#### REQUIRED WORK:
Transcribe the listing from its top line through the line with "volume 1.000 % | - |". Keep it exact, both ends included, and add nothing.

#### STUDY MATERIAL:
| Compound | Space group | Case | Method | Remark | Result | expt. |
|---|---|---|---|---|---|---|
| Ga2S2Te | I41md | P substituting for Ga, 1 in 12 | HSE06 | - | unit-cell parameter a 7.204 Å; c-axis lattice parameter 10.35 Å; average bond length at the dopant site (4 nearest neighbors) 2.517 Å; change in average atomic volume 1.684 % | - |
| Zn2Sn2P3Sb | C2 | Li substituting for Zn, 25% Li | r2SCAN | - | unit-cell parameter a 13.02 Å; b-axis length 5.773 Å; c-axis lattice parameter 5.806 Å; average bond length at the dopant site (4 nearest neighbors) 2.488 Å; change in average atomic volume 0.003 % | - |
| B2 RuV | - | Pt incorporated on the vanadium sublattice (Pt_V), 1/16 substitution | r2SCAN | - | unit-cell parameter a 2.996 Å; average bond length at the dopant site (8 nearest neighbors) 2.755 Å; change in average atomic volume 0.983 % | - |
| chalcopyrite copper indium telluride | - | Li incorporated on the Cu sublattice (Li_Cu), 1/8 substitution | r2SCAN | - | unit-cell parameter a 6.256 Å; c-axis lattice parameter 12.52 Å; average bond length at the dopant site (4 nearest neighbors) 2.706 Å; change in average atomic volume 1.000 % | - |
| tetragonal Cu3Pd4Mn | P4/mmm | Ni incorporated on the Cu sublattice (Ni_Cu) (site 2 of 3), 1/12 substitution | r2SCAN | not the ground state | unit-cell parameter a 4.259 Å; c-axis lattice parameter 6.003 Å; average bond length at the dopant site (8 nearest neighbors) 2.610 Å; change in average atomic volume -0.129 % | - |
| D88 Zr5Si3 | - | Cu incorporated on the Si sublattice (Cu_Si), 1/12 substitution | r2SCAN | - | unit-cell parameter a 7.988 Å; c-axis lattice parameter 5.590 Å; average bond length at the dopant site (11 nearest neighbors) 2.934 Å; change in average atomic volume 0.063 % | - |
| CaMg3C4O12 | R32 | P substituting for O (site 2 of 3), 1 in 24 | HSE06 | - | unit-cell parameter a 9.662 Å; c-axis lattice parameter 8.026 Å; ⟨d_NN⟩ at the dopant site 1.723 Å; change in average atomic volume 5.344 % | - |
| tetragonal AgSrO2 | P4/mmm | Mn incorporated on the Ag sublattice (Mn_Ag), 1/8 substitution | r2SCAN | - | unit-cell parameter a 4.190 Å; c-axis lattice parameter 3.353 Å; average bond length at the dopant site (4 nearest neighbors) 1.897 Å; change in average atomic volume -0.655 % | - |
| tetragonal SnHfO4 | P-421m | - | r2SCAN | - | unit-cell parameter a 4.799 Å; c-axis lattice parameter 6.438 Å | - |
| monoclinic BeCd4STe4 | Cm | - | r2SCAN | - | unit-cell parameter a 7.626 Å; b-axis length 4.412 Å; c-axis lattice parameter 18.37 Å; ρ 5.430 g/cc; average nearest-neighbor distance 2.633 Å; average bond length from Cd to its 4 closest atoms 2.748 Å | - |
| monoclinic ordered InSe0.125S0.875 | Pm | - | r2SCAN | - | unit-cell parameter a 4.729 Å; b-axis length 3.985 Å; c-axis lattice parameter 21.41 Å | - |
| trigonal Ni2PtCo3 | P3m1 | - | r2SCAN | - | unit-cell parameter a 2.567 Å; c-axis lattice parameter 12.31 Å; ρ 11.57 g/cc; average nearest-neighbor distance 2.470 Å; shortest interatomic contact 2.429 Å | - |
| tetragonal Sc4SbTe3 | I4/mmm | - | r2SCAN | - | unit-cell parameter a 5.880 Å; c-axis lattice parameter 11.81 Å; ρ 5.568 g/cc; average nearest-neighbor distance 2.904 Å; shortest interatomic contact 2.843 Å | - |
| Cu3PS4 | Pmn21 | - | r2SCAN | - | unit-cell parameter a 7.220 Å; b-axis length 6.291 Å; c-axis lattice parameter 6.038 Å | a = 7.289, b = 6.334, c = 6.083 Å (single crystal, 296 K, single-crystal XRD, on the paper's own axes) |
| wurtzite aluminum arsenide | - | - | r2SCAN | - | unit-cell parameter a 4.004 Å; c-axis lattice parameter 6.587 Å; ρ 3.700 g/cc; average nearest-neighbor distance 2.456 Å; shortest interatomic contact 2.456 Å | AlAs (F-43m): density = 3.73 g/cm³ (300 K) |
| rhombohedral ordered In0.2Ga0.8As0.4Sb0.6 | R3m | P incorporated on the Sb sublattice (P_Sb) (site 3 of 3), 1/9 substitution | r2SCAN | - | unit-cell parameter a 4.237 Å; c-axis lattice parameter 51.93 Å; average bond length at the dopant site (4 nearest neighbors) 2.462 Å; change in average atomic volume -2.310 % | - |
| CaMg2La | Fm-3m | Ti substituting for Ca, 1 in 8 | PBEsol | - | unit-cell parameter a 7.764 Å; average bond length at the dopant site (8 nearest neighbors) 3.191 Å; change in average atomic volume -2.687 % | - |
| orthorhombic CsB3H8 (cesium octahydrotriborate) | Cmcm | - | PBEsol | - | unit-cell parameter a 7.216 Å; b-axis length 8.470 Å; c-axis lattice parameter 8.736 Å | - |
| MgInAlSe4 | I-4 | - | r2SCAN | - | unit-cell parameter a 5.930 Å; c-axis lattice parameter 10.94 Å | - |
| Li2CN2 | I4/mmm | - | r2SCAN | - | unit-cell parameter a 3.643 Å; c-axis lattice parameter 8.715 Å; ρ 1.548 g/cc; average nearest-neighbor distance 1.559 Å; shortest interatomic contact 1.230 Å | a = 3.687, c = 8.668 Å (diffraction), density = 1.51 g/cm³ (tetragonal) |
| rhombohedral Ba3Cr2O8 (barium chromate(V)) | R-3m | - | r2SCAN | - | unit-cell parameter a 5.743 Å; c-axis lattice parameter 21.38 Å | a = 5.742, c = 21.387 Å (rhombohedral R-3m, hexagonal axes, 300 K, hexagonal setting, powder neutron diffraction) |
| orthorhombic Pd3Fr2Te4 | Fmmm | - | r2SCAN | - | unit-cell parameter a 6.999 Å; b-axis length 12.04 Å; c-axis lattice parameter 15.16 Å; ρ 6.632 g/cc; average nearest-neighbor distance 2.952 Å; shortest interatomic contact 2.640 Å | - |
| cubic Sc6Y2O | Fm-3m | B incorporated on the O sublattice (B_O), 1/4 substitution | r2SCAN | - | unit-cell parameter a 9.498 Å; average bond length at the dopant site (6 nearest neighbors) 2.432 Å; change in average atomic volume 0.637 % | - |
| rhombohedral Al3NiCo3 | R3m | - | PBEsol | - | unit-cell parameter a 2.638 Å; c-axis lattice parameter 41.79 Å; ρ 6.258 g/cc; average nearest-neighbor distance 2.439 Å; shortest interatomic contact 2.427 Å | - |
| monoclinic In2CuAgSe2Te2 | C2 | - | r2SCAN | - | unit-cell parameter a 8.656 Å; b-axis length 12.27 Å; c-axis lattice parameter 6.157 Å | - |
| ScIn2S4 | Imma | Sn substituting for In (4-fold site), 1 in 8 | r2SCAN | - | unit-cell parameter a 7.637 Å; b-axis length 7.736 Å; c-axis lattice parameter 11.35 Å; average bond length at the dopant site (4 nearest neighbors) 2.734 Å; change in average atomic volume 2.581 % | - |
| tetragonal Al5CoSc | P4/mmm | Mn incorporated on the Co sublattice (Mn_Co), 1/4 substitution | r2SCAN | - | unit-cell parameter a 4.116 Å; c-axis lattice parameter 6.637 Å; average bond length at the dopant site (8 nearest neighbors) 2.425 Å; change in average atomic volume 0.764 % | - |
| tetragonal Mo5W4Nb | P4/mmm | - | r2SCAN | - | unit-cell parameter a 3.168 Å; c-axis lattice parameter 15.89 Å | - |
| hexagonal Pt3W | P63/mmc | Mo incorporated on the W sublattice (Mo_W), 1/6 substitution | r2SCAN | - | unit-cell parameter a 5.527 Å; c-axis lattice parameter 4.618 Å; average bond length at the dopant site (12 nearest neighbors) 2.778 Å; change in average atomic volume -0.039 % | - |
| monoclinic NbHf4C2N3 | Cm | Si incorporated on the C sublattice (Si_C) (site 1 of 2), 1/6 substitution | r2SCAN | - | unit-cell parameter a 10.30 Å; b-axis length 4.593 Å; c-axis lattice parameter 7.262 Å; average bond length at the dopant site (6 nearest neighbors) 2.425 Å; change in average atomic volume 3.426 % | - |
| monoclinic MnScLi2Se4 | P2/m | - | PBEsol | - | unit-cell parameter a 6.434 Å; b-axis length 3.742 Å; c-axis lattice parameter 6.639 Å | - |
| orthorhombic Cu2GeS3 (copper germanium sulfide) | Imm2 | - | r2SCAN | - | unit-cell parameter a 3.750 Å; b-axis length 11.10 Å; c-axis lattice parameter 5.276 Å | - |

#### RESPONSE TO THE EXERCISE:
| Compound | Space group | Case | Method | Remark | Result | expt. |
|---|---|---|---|---|---|---|
| Ga2S2Te | I41md | P substituting for Ga, 1 in 12 | HSE06 | - | unit-cell parameter a 7.204 Å; c-axis lattice parameter 10.35 Å; average bond length at the dopant site (4 nearest neighbors) 2.517 Å; change in average atomic volume 1.684 % | - |
| Zn2Sn2P3Sb | C2 | Li substituting for Zn, 25% Li | r2SCAN | - | unit-cell parameter a 13.02 Å; b-axis length 5.773 Å; c-axis lattice parameter 5.806 Å; average bond length at the dopant site (4 nearest neighbors) 2.488 Å; change in average atomic volume 0.003 % | - |
| B2 RuV | - | Pt incorporated on the vanadium sublattice (Pt_V), 1/16 substitution | r2SCAN | - | unit-cell parameter a 2.996 Å; average bond length at the dopant site (8 nearest neighbors) 2.755 Å; change in average atomic volume 0.983 % | - |
| chalcopyrite copper indium telluride | - | Li incorporated on the Cu sublattice (Li_Cu), 1/8 substitution | r2SCAN | - | unit-cell parameter a 6.256 Å; c-axis lattice parameter 12.52 Å; average bond length at the dopant site (4 nearest neighbors) 2.706 Å; change in average atomic volume 1.000 % | - |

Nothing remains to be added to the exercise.